12. Binary Search Trees
- 12.1 What is a binary search tree?
- 12.2 Querying a binary search tree
- 12.3 Insertion and deletion

Here are some additional notes.

recursion on linked lists

We have studied both recursion and linked lists. Now we can combine these topics and write recursive functions on linked lists. (Actually recursion is a natural fit for linked lists, since linked lists are themselves recursive: the next pointer in each node points to another linked list.)

To begin, here is our linked list Node class again:

class Node:
  def __init__(self, val, next):
    self.val = val
    self.next = next

Here is a recursive function that computes the sum of all values in a linked list:

def listSum(n):
  if n == None:
    return 0
  return n.val + listSum(n.next)

We could write similar recursive functions to count the nodes in a linked list, find the greatest value in a linked list, and so on.

Is it better to write linked list functions iteratively or recursively?
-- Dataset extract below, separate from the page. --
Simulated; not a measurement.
{"formula": "La2YScO", "space_group": "P4/mmm", "property": "relaxed structure and formation energy", "method": {"name": "r²SCAN+rVV10", "program": "dft"}, "notes": ["A learned potential took the relaxation's first steps, and DFT finished it. No distortion of lower symmetry was looked for, except any that an order of spins or orbitals brings, so the crystal may be unstable against one.", "The hull is built from a list of measured and predicted phases of these elements, in the same method. Most of those were relaxed by a learned potential and then loosely by DFT, which in a few left the potential's cell as it was.", "In our tests the cohesive energies of 22 transition metals missed by 0.4 eV per atom on average, and a compound carries its elements' errors in proportion.", "The states at the Fermi level are averaged over about 0.1 eV.", "Our list of phases has no other structure of this formula, so none was compared."], "values": {"formation_energy_eV_per_atom": -1.269, "energy_above_hull_meV_per_atom": 41, "cohesive_energy_eV_per_atom": 5.24, "band_gap_eV": 0.0, "states_at_fermi_level_per_eV_per_atom": 0.81, "unenhanced_sommerfeld_coefficient_mJ_per_K2_per_mol_of_atoms": 1.9, "density_g_per_cm3": 5.59, "volume_Å3_per_atom": 25.41, "magnetic_order": "none", "dimensions_of_bonding": 3, "is_polar": false, "nearest_neighbours_Å": {"Y–O": 2.29, "La–O": 2.63, "La–Sc": 3.49}, "neighbours": {"La": "2 O at 2.63 Å (180° apart), 4 Y at 3.49 Å, 4 Sc at 3.49 Å and 4 La at 3.73 Å", "Y": "2 O at 2.29 Å (180° apart), 8 La at 3.49 Å and 4 Sc at 3.73 Å", "Sc": "8 La at 3.49 Å and 4 Y at 3.73 Å [cuboctahedron]", "O": "2 Y at 2.29 Å (180° apart) and 4 La at 2.63 Å [OY₂La₄ octahedron]"}, "lowest_mixture_of_other_formulas": [{"formula": "La", "share_of_atoms": 0.4}, {"formula": "Sc2O", "space_group": "I4_1/amd", "share_of_atoms": 0.273, "formation_energy_eV_per_atom": -2.188, "structure_is_from": "OQMD"}, {"formula": "Y3ScO6", "space_group": "R-3", "share_of_atoms": 0.182, "formation_energy_eV_per_atom": -3.925, "structure_is_by_analogy": true}, {"formula": "Y", "share_of_atoms": 0.145}], "energy_above_that_mixture_meV_per_atom": 41}, "structure": {"cell": {"a": 5.27, "c": 4.575}, "sites": [["La", "2e", 0, 0.5, 0.5], ["Y", "1a", 0, 0, 0], ["Sc", "1c", 0.5, 0.5, 0], ["O", "1b", 0, 0, 0.5]], "relaxed_in": "r²SCAN+rVV10", "before_relaxation": {"source": "a calculated one from the Alexandria database", "space_group": "P4/mmm", "cell": {"a": 5.251, "c": 4.672}, "sites": [["La", "2e", 0, 0.5, 0.5], ["Y", "1a", 0, 0, 0], ["Sc", "1c", 0.5, 0.5, 0], ["O", "1b", 0, 0, 0.5]]}}, "notes_on_the_results": {"notes": ["The formation energy is relative to double hcp La, hcp Y (ferromagnetic in r²SCAN+rVV10, unlike the real metal; the moments lower that metal by about 40 meV per Y atom), hcp Sc (ferromagnetic in r²SCAN+rVV10, unlike the real metal; the moments lower that metal by about 40 meV per Sc atom) and O₂ molecules.", "No lower state came from starting with parallel or opposed spins. The first, coarse run had moments, which died in the relaxation."], "on_the_method": {"known_error": "On compounds with a large volume per atom in our tests, it missed measured formation enthalpies by 0.06 eV per atom and volumes by 1.7% on average. Its competing phases and elements may have used any of our builds. Put on one zero, their energies agreed within 0.13 meV per atom in nine of ten, but about one magnetic run in fifty ended in another state."}}, "run_times": {"relaxation_and_ground_state": ["The learned potential PET-MAD, first guess at the structure, which DFT may not use (5 atoms): 14 s on 4 vCPUs (AMD EPYC).", "r²SCAN+rVV10 single point, 16 runs: from 10 s (5 atoms, 250 k-points, spin-polarised, light settings) to 29 s (10 atoms, 128 k-points, spin-polarised, light settings) on 4 vCPUs (Intel Xeon), summing to 4.5 min.", "r²SCAN+rVV10 single point, 2 runs (10 atoms, spin-polarised, light settings): 7 s (5×5×5 k-mesh) and 20 s (128 k-points) on 16 vCPUs (Intel Xeon).", "r²SCAN+rVV10 relaxation, 3 runs (5 atoms, 4 steps): from 7 s (288 k-points, spin-polarised) to 13 s (686 k-points) on 16 vCPUs (Intel Xeon), summing to 33 s.", "r²SCAN+rVV10 single point with band energies (5 atoms, 360 k-points, bands at 165 k-points): 15 s on 4 vCPUs (Intel Xeon).", "Together these used 36 vCPU-minutes."]}}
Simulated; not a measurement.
{"formula": "Cu3VS4", "space_group": "P-43m", "property": "point defect", "of": {"defect": "Cl on S's site"}, "method": {"name": "HSE06 supercell at one k-point, with the atoms held where r²SCAN left them after a search in PBEsol, and corrected for its size", "program": "VASP 6.6.1, with our DFT code for the band gap and the permittivities, and pydefect 0.10.1 for the correction", "known_error": "Twenty donors' levels were 0.13 eV from measured ones on average, but the eight deeper than 0.1 eV were 0.3 off and the worst 1.2."}, "notes": ["Charges from +1 to −1 were calculated, in a supercell of 64 atoms whose images lie 10.8 Å apart. There, at one mean-value k-point, away from Γ, VASP relaxed nine defect structures with PBEsol, and then, with r²SCAN, the best at each charge that the defect held. A relaxation stops, often at its first step in the second functional, once it is predicted to gain under 4 meV more in the first or 8 meV in the second, and that gain is counted. One that runs out of steps may have up to 50 meV left. The size correction (after Kumagai and Oba) uses a static permittivity of 7.2.", "Each charge's spin was chosen in PBEsol, at a k-point that splits degenerate levels, so a higher one may be the true one. Only the nearest neighbours are listed, so longer bonds may be left out.", "The remaining notes are on the crystal's structure and ground state.", "r²SCAN puts Cu's and Ag's filled d levels too high, so such a compound's gap is typically 0.6 to 1.1 eV too narrow, and can close."], "structure": {"cell": {"a": 5.375}, "sites": [["Cu", "3c", 0, 0.5, 0.5], ["V", "1b", 0.5, 0.5, 0.5], ["S", "4e", 0.2632, 0.2632, 0.2632]], "relaxed_in": "r²SCAN", "starting_structure": "a measured one from the Crystallography Open Database"}, "values": {"host_band_gap_eV": 2.04, "stable_charges": [1, 0, -1], "transition_levels": [{"charges": "+1/0", "above_valence_band_eV": 0.36, "below_conduction_band_eV": 1.67}, {"charges": "0/-1", "above_valence_band_eV": 1.5, "below_conduction_band_eV": 0.54}]}, "ground_state": {"method": "r²SCAN", "program": "our DFT code", "energy_above_hull_meV_per_atom": 0, "magnetic_order": "none"}, "notes_on_the_results": {"notes": ["VASP then ran HSE06 on three of the defect's structures and on the perfect cell, with the atoms held. Those are the states that were stable in r²SCAN or might become so, and the hybrid hasn't tested any other charge. The valence-band top is the perfect cell's highest level, moved by r²SCAN's step from its k-point to the true top, and the gap of 2.0 eV is HSE06's by our DFT code.", "As the Fermi level rises through the gap, the defect's charge goes from +1 to 0, then −1. (+1/0) lies 0.36 eV above the valence-band top and 1.67 eV below the conduction-band bottom. (0/−1) lies 1.50 eV above the valence-band top and 0.54 eV below the conduction-band bottom.", "Counting from the valence-band top, the study from r²SCAN's energies, in the same gap, has (+1/0) at 0.88 eV; (0/−1) at 1.75 eV.", "At a charge of +1, it has 1 V at 2.25 Å and 3 Cu at 2.48 Å, where S had 1 V at 2.20 Å and 3 Cu at 2.29 Å. At a charge of 0, with one unpaired electron and 88% of the atoms' spin on one V, it has 1 V at 2.30 Å and 3 Cu at 2.53 to 2.60 Å, where S had 1 V at 2.20 Å and 3 Cu at 2.29 Å. At a charge of −1, with two unpaired electrons and 93% of the atoms' spin on one V, it has 1 V at 2.35 Å and 3 Cu at 2.62 Å, where S had 1 V at 2.20 Å and 3 Cu at 2.29 Å."]}, "run_times": {"this_property": ["Our DFT code, r²SCAN single point (8 atoms, 54 k-points): 7 s on 4 vCPUs (AMD EPYC).", "Our DFT code, HSE06 single point with band energies (8 atoms, 5×5×5 k-mesh, bands at 4 k-points): 64 s on 16 vCPUs (AMD EPYC).", "Our DFT code, r²SCAN single point with band energies (8 atoms, 128 k-points, bands at 4 k-points): 7 s on 4 vCPUs (AMD EPYC).", "Our DFT code, r²SCAN DFPT Γ-point phonons, permittivity and Born charges with their ground state (8 atoms, 5×5×5 k-mesh, further k-points of its own for the field's response): 19 s on 16 vCPUs (AMD EPYC).", "pydefect, finite-size charge corrections, 11 runs: 2 to 4 s each on 4 vCPUs, summing to 32 s.", "Its runs, timed or not, include those on the perfect crystal, and the semilocal search for the defect's structures."]}}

Recursion does bring one danger: the call stack that Python uses to keep track of recursive calls only has a fixed size, and too many nested levels of recursion can lead to a stack overflow, which will terminate the program. Here is a simple experiment to determine how deeply we can recurse:

def recurse(n):
  print(n)
  recurse(n + 1)

>>> recurse(1)
1
2
3
…
995
Traceback (most recent call last):
… 
RecursionError: maximum recursion depth exceeded while calling a Python object

So (in this function at least) we can only recurse to about 1000 levels. That means that our recursive function listSum above can only handle lists with less than about 1000 nodes. That's a signficant limitation.

Some compilers can automatically transform recursive code into iterative code that cannot overflow the call stack. But the default Python implementation isn't like that. Given that, it's probably best to write linked list code iteratively unless you are sure that the lists in your program will be short.

sets and maps

We have already seen stacks and queues, two abstract data types. We've seen that it's possible to implement these abstract types using various concrete data structures. For example, we can implement a stack or queue either using an array or a linked list.

We'll now introduce two more abstract data types. The first is a set, which provides the following operations:

s.add(value): Add a value to a set.
s.remove(value): Remove a value from a set.
s.contains(value): Test whether a value is present in a set, returning True or False.

A set cannot contain the same value twice: every value is either present in the set or it is not.

The second is a map (or dictionary), which maps keys to values. It provides these operations:

m.add(key, value): Add a new (key, value) pair, or update an existing key if present.
m.remove(key): Remove a key and its associated value.
m.lookup(key): Look up a key and return its associated value, or None if absent.

A map cannot contain the same key twice. In other words, a map associates a key with exactly one value.

Both of these types will be quite familiar, because they have default implementations in Python that we have seen and used often.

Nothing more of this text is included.